**Brief:** Only one portion of the data is to be written out: from the line bearing "When Cl7H9P2 (P1)" through the line bearing "longitudinal sound velocity". Write it exactly as it appears.
** Data shown follows **
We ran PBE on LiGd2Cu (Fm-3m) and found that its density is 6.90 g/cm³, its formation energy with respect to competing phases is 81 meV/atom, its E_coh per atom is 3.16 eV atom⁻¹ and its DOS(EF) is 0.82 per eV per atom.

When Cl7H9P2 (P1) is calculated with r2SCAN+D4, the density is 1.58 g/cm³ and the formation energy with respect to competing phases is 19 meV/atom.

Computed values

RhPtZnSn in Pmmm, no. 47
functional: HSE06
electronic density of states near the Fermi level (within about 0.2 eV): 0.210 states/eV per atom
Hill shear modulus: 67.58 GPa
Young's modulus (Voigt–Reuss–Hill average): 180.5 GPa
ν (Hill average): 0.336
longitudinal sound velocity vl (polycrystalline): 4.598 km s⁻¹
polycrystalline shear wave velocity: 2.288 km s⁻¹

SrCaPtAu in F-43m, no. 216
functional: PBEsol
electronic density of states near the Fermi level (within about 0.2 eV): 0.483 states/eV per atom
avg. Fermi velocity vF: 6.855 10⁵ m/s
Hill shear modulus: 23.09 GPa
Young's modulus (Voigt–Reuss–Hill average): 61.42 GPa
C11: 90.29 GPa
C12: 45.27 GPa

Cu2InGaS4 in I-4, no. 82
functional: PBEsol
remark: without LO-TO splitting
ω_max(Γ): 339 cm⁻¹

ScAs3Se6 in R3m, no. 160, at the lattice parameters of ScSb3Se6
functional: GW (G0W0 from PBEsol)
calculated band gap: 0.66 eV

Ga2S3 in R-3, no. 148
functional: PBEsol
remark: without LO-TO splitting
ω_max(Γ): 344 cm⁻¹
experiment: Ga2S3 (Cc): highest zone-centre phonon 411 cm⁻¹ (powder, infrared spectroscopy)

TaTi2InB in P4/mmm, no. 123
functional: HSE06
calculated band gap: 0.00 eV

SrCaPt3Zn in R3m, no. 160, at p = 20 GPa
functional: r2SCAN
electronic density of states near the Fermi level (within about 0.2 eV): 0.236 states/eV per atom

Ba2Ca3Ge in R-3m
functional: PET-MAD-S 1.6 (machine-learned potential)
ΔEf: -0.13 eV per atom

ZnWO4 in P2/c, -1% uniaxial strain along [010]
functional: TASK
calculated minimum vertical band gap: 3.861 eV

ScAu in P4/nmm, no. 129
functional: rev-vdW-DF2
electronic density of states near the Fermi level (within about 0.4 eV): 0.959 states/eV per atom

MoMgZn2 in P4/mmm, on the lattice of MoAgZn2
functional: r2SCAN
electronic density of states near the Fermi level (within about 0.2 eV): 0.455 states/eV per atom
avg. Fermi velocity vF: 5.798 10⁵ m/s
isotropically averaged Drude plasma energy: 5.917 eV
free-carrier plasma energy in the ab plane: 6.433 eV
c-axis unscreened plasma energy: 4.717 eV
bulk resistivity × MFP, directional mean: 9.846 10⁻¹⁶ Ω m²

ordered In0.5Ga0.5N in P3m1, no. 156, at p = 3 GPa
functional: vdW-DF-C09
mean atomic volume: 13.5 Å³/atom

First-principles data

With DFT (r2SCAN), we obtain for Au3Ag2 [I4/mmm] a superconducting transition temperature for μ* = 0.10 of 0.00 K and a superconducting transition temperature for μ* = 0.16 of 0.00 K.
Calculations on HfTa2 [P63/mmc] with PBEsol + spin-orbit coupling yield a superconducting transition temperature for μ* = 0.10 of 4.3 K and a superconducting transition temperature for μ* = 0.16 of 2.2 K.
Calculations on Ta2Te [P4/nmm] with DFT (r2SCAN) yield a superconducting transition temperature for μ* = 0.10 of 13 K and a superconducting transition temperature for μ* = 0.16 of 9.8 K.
** End of Data shown **
**Final answer:**
When Cl7H9P2 (P1) is calculated with r2SCAN+D4, the density is 1.58 g/cm³ and the formation energy with respect to competing phases is 19 meV/atom.

Computed values

RhPtZnSn in Pmmm, no. 47
functional: HSE06
electronic density of states near the Fermi level (within about 0.2 eV): 0.210 states/eV per atom
Hill shear modulus: 67.58 GPa
Young's modulus (Voigt–Reuss–Hill average): 180.5 GPa
ν (Hill average): 0.336
longitudinal sound velocity vl (polycrystalline): 4.598 km s⁻¹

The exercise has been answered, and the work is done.